§ What is required
Because the listing below is to be kept intact, restate all of it word for word.

§ Data excerpt
******
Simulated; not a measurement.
{"formula": "CuIn5Te8", "space_group": "C2", "property": "band gap", "method": {"name": "HSE06, without phonons or spin–orbit coupling, but for the values that name the coupling", "program": "dft", "known_error": "In our tests on 80 compounds of Cu or Ag, HSE06 missed the measured gap by 0.35 eV on average, and was usually too narrow."}, "notes": ["The change that spin–orbit coupling makes to the gap is from HSE06 made self-consistent with it."], "caution": "The crystal's structure or ground state is in some doubt; see the notes after the results.", "structure": {"cell": {"a": 8.762, "b": 12.396, "c": 8.753, "beta": 90.08}, "sites": [["Cu", "2a", 0, 0, 0], ["In", "2a", 0, 0.4883, 0], ["In", "2b", 0, 0.0085, 0.5], ["In", "2b", 0, 0.498, 0.5], ["In", "4c", 0.2384, 0.2486, 0.7585], ["Te", "4c", 0.0242, 0.6371, 0.7525], ["Te", "4c", 0.0275, 0.1271, 0.2319], ["Te", "4c", 0.2306, 0.8715, 0.9768], ["Te", "4c", 0.2476, 0.8598, 0.5271]], "relaxed_in": "r²SCAN+rVV10", "starting_structure": "a calculated one from the Materials Project"}, "values": {"band_gap_eV": 0.97, "gap_type": "direct", "valence_top_at": "Γ", "conduction_bottom_at": "Γ", "least_direct_gap_eV": 0.97, "band_gap_with_spin_orbit_eV": 0.78, "least_direct_gap_with_spin_orbit_eV": 0.78}, "measured": ["Measured on CuIn5Te8 (alloy, I-42m): band gap 0.94 eV (UV-vis absorption)."], "ground_state": {"method": "r²SCAN+rVV10", "program": "dft", "energy_above_hull_meV_per_atom": 0, "band_gap_eV": 0.54, "band_gap_with_spin_orbit_eV": 0.41, "magnetic_order": "none"}, "notes_on_the_results": {"notes": ["The remaining notes are on the crystal's structure and ground state.", "Only estimates put some other structures of this formula higher, so one may still be lower. They rest partly on a stored DFT result in the DFT code's r²SCAN, shifted by a fit to the scale of the DFT code's r²SCAN+rVV10, and partly on a structure that a learned potential relaxed, and DFT didn't."]}, "run_times": {"this_property": ["HSE06 single point with band energies (14 atoms, 45 k-points, bands at 5 k-points): 70 s on 32 vCPUs (AMD EPYC).", "HSE06 single point (14 atoms, 45 k-points): 2.7 min on 32 vCPUs (AMD EPYC).", "HSE06 single point (14 atoms, 8 k-points): 17 s on 16 vCPUs (AMD EPYC).", "HSE06+SOC single point (14 atoms, 8 k-points): 2.5 min on 16 vCPUs (AMD EPYC).", "Together these used 2.8 vCPU-hours."]}}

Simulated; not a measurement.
{"formula": "SrSe3", "space_group": "P-42_1m", "property": "effective masses", "method": {"name": "r²SCAN+rVV10 without spin–orbit coupling or phonons, as the bare bands' conductivity masses, averaged over each edge's carriers at 300 K", "program": "The DFT code and BoltzTraP2 26.3.1", "known_error": "In our tests against HSE06 with spin–orbit coupling, r²SCAN's mean masses were 8% off for the electrons of 12 semiconductors and 13% off for the holes of nine, which were mostly too light."}, "notes": ["A carrier's mass is the harmonic mean over directions.", "The distance to the next band is the least at one k-point, among the states within 0.1 eV of the edge.", "Coordinates of k are in the reciprocal axes of the conventional cell.", "The remaining notes are on the crystal's structure and ground state.", "The gap in r²SCAN+rVV10 is typically 20 to 30% too narrow, by our tests."], "caution": "The crystal's structure or ground state is in some doubt; see the notes after the results.", "values": {"electron_mass_mₑ": 0.73, "electron_masses_by_direction_mₑ": {"in the ab plane": 0.53, "along c": 3.3}, "electron_density_of_states_mass_mₑ": 1.0, "effective_density_of_conduction_states_at_300_K_per_cm3": 2.6e+19, "conduction_bottom_at": "Γ", "distance_to_the_next_conduction_band_eV": 0.2, "hole_mass_mₑ": 1.9, "hole_masses_by_direction_mₑ": {"in the ab plane": 1.5, "along c": 3.3}, "hole_density_of_states_mass_mₑ": 8.0, "effective_density_of_valence_states_at_300_K_per_cm3": 5.7e+20, "valence_top_at": "near k = (0.15, 0.15, 0.11)", "distance_to_the_next_valence_band_eV": 0.0}, "structure": {"cell": {"a": 7.146, "c": 4.016}, "sites": [["Sr", "2a", 0, 0, 0], ["Se", "2c", 0, 0.5, 0.1587], ["Se", "4e", 0.1972, 0.6972, 0.4877]], "relaxed_in": "r²SCAN+rVV10", "starting_structure": "a calculated one from the Alexandria database"}, "ground_state": {"method": "r²SCAN+rVV10", "program": "dft", "energy_above_hull_meV_per_atom": 32, "magnetic_order": "none"}, "notes_on_the_results": {"notes": ["The remaining notes are on the crystal's structure and ground state.", "Learned potentials relaxed some other structures of this formula and put them higher, and DFT didn't calculate them, so one may still be lower."]}, "run_times": {"this_property": ["r²SCAN+rVV10 single point with band energies, 2 runs (8 atoms, 48 k-points): 12 s (bands at 2 k-points) and 15 s (bands at 36 k-points) on 4 vCPUs (AMD EPYC).", "r²SCAN+rVV10 single point with band energies, 5 runs (8 atoms, 48 k-points): from 11 s (bands at 253 k-points) to 19 s (bands at 320 k-points) on 16 vCPUs (AMD EPYC), summing to 73 s.", "BoltzTraP2, band interpolation and Boltzmann transport (8 atoms, 5 bands, 679 irreducible k-points): 17 s on 4 vCPUs (AMD EPYC).", "Together these used 22 vCPU-minutes."]}}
******
§ Written reply
Simulated; not a measurement.
{"formula": "CuIn5Te8", "space_group": "C2", "property": "band gap", "method": {"name": "HSE06, without phonons or spin–orbit coupling, but for the values that name the coupling", "program": "dft", "known_error": "In our tests on 80 compounds of Cu or Ag, HSE06 missed the measured gap by 0.35 eV on average, and was usually too narrow."}, "notes": ["The change that spin–orbit coupling makes to the gap is from HSE06 made self-consistent with it."], "caution": "The crystal's structure or ground state is in some doubt; see the notes after the results.", "structure": {"cell": {"a": 8.762, "b": 12.396, "c": 8.753, "beta": 90.08}, "sites": [["Cu", "2a", 0, 0, 0], ["In", "2a", 0, 0.4883, 0], ["In", "2b", 0, 0.0085, 0.5], ["In", "2b", 0, 0.498, 0.5], ["In", "4c", 0.2384, 0.2486, 0.7585], ["Te", "4c", 0.0242, 0.6371, 0.7525], ["Te", "4c", 0.0275, 0.1271, 0.2319], ["Te", "4c", 0.2306, 0.8715, 0.9768], ["Te", "4c", 0.2476, 0.8598, 0.5271]], "relaxed_in": "r²SCAN+rVV10", "starting_structure": "a calculated one from the Materials Project"}, "values": {"band_gap_eV": 0.97, "gap_type": "direct", "valence_top_at": "Γ", "conduction_bottom_at": "Γ", "least_direct_gap_eV": 0.97, "band_gap_with_spin_orbit_eV": 0.78, "least_direct_gap_with_spin_orbit_eV": 0.78}, "measured": ["Measured on CuIn5Te8 (alloy, I-42m): band gap 0.94 eV (UV-vis absorption)."], "ground_state": {"method": "r²SCAN+rVV10", "program": "dft", "energy_above_hull_meV_per_atom": 0, "band_gap_eV": 0.54, "band_gap_with_spin_orbit_eV": 0.41, "magnetic_order": "none"}, "notes_on_the_results": {"notes": ["The remaining notes are on the crystal's structure and ground state.", "Only estimates put some other structures of this formula higher, so one may still be lower. They rest partly on a stored DFT result in the DFT code's r²SCAN, shifted by a fit to the scale of the DFT code's r²SCAN+rVV10, and partly on a structure that a learned potential relaxed, and DFT didn't."]}, "run_times": {"this_property": ["HSE06 single point with band energies (14 atoms, 45 k-points, bands at 5 k-points): 70 s on 32 vCPUs (AMD EPYC).", "HSE06 single point (14 atoms, 45 k-points): 2.7 min on 32 vCPUs (AMD EPYC).", "HSE06 single point (14 atoms, 8 k-points): 17 s on 16 vCPUs (AMD EPYC).", "HSE06+SOC single point (14 atoms, 8 k-points): 2.5 min on 16 vCPUs (AMD EPYC).", "Together these used 2.8 vCPU-hours."]}}

Simulated; not a measurement.
{"formula": "SrSe3", "space_group": "P-42_1m", "property": "effective masses", "method": {"name": "r²SCAN+rVV10 without spin–orbit coupling or phonons, as the bare bands' conductivity masses, averaged over each edge's carriers at 300 K", "program": "The DFT code and BoltzTraP2 26.3.1", "known_error": "In our tests against HSE06 with spin–orbit coupling, r²SCAN's mean masses were 8% off for the electrons of 12 semiconductors and 13% off for the holes of nine, which were mostly too light."}, "notes": ["A carrier's mass is the harmonic mean over directions.", "The distance to the next band is the least at one k-point, among the states within 0.1 eV of the edge.", "Coordinates of k are in the reciprocal axes of the conventional cell.", "The remaining notes are on the crystal's structure and ground state.", "The gap in r²SCAN+rVV10 is typically 20 to 30% too narrow, by our tests."], "caution": "The crystal's structure or ground state is in some doubt; see the notes after the results.", "values": {"electron_mass_mₑ": 0.73, "electron_masses_by_direction_mₑ": {"in the ab plane": 0.53, "along c": 3.3}, "electron_density_of_states_mass_mₑ": 1.0, "effective_density_of_conduction_states_at_300_K_per_cm3": 2.6e+19, "conduction_bottom_at": "Γ", "distance_to_the_next_conduction_band_eV": 0.2, "hole_mass_mₑ": 1.9, "hole_masses_by_direction_mₑ": {"in the ab plane": 1.5, "along c": 3.3}, "hole_density_of_states_mass_mₑ": 8.0, "effective_density_of_valence_states_at_300_K_per_cm3": 5.7e+20, "valence_top_at": "near k = (0.15, 0.15, 0.11)", "distance_to_the_next_valence_band_eV": 0.0}, "structure": {"cell": {"a": 7.146, "c": 4.016}, "sites": [["Sr", "2a", 0, 0, 0], ["Se", "2c", 0, 0.5, 0.1587], ["Se", "4e", 0.1972, 0.6972, 0.4877]], "relaxed_in": "r²SCAN+rVV10", "starting_structure": "a calculated one from the Alexandria database"}, "ground_state": {"method": "r²SCAN+rVV10", "program": "dft", "energy_above_hull_meV_per_atom": 32, "magnetic_order": "none"}, "notes_on_the_results": {"notes": ["The remaining notes are on the crystal's structure and ground state.", "Learned potentials relaxed some other structures of this formula and put them higher, and DFT didn't calculate them, so one may still be lower."]}, "run_times": {"this_property": ["r²SCAN+rVV10 single point with band energies, 2 runs (8 atoms, 48 k-points): 12 s (bands at 2 k-points) and 15 s (bands at 36 k-points) on 4 vCPUs (AMD EPYC).", "r²SCAN+rVV10 single point with band energies, 5 runs (8 atoms, 48 k-points): from 11 s (bands at 253 k-points) to 19 s (bands at 320 k-points) on 16 vCPUs (AMD EPYC), summing to 73 s.", "BoltzTraP2, band interpolation and Boltzmann transport (8 atoms, 5 bands, 679 irreducible k-points): 17 s on 4 vCPUs (AMD EPYC).", "Together these used 22 vCPU-minutes."]}}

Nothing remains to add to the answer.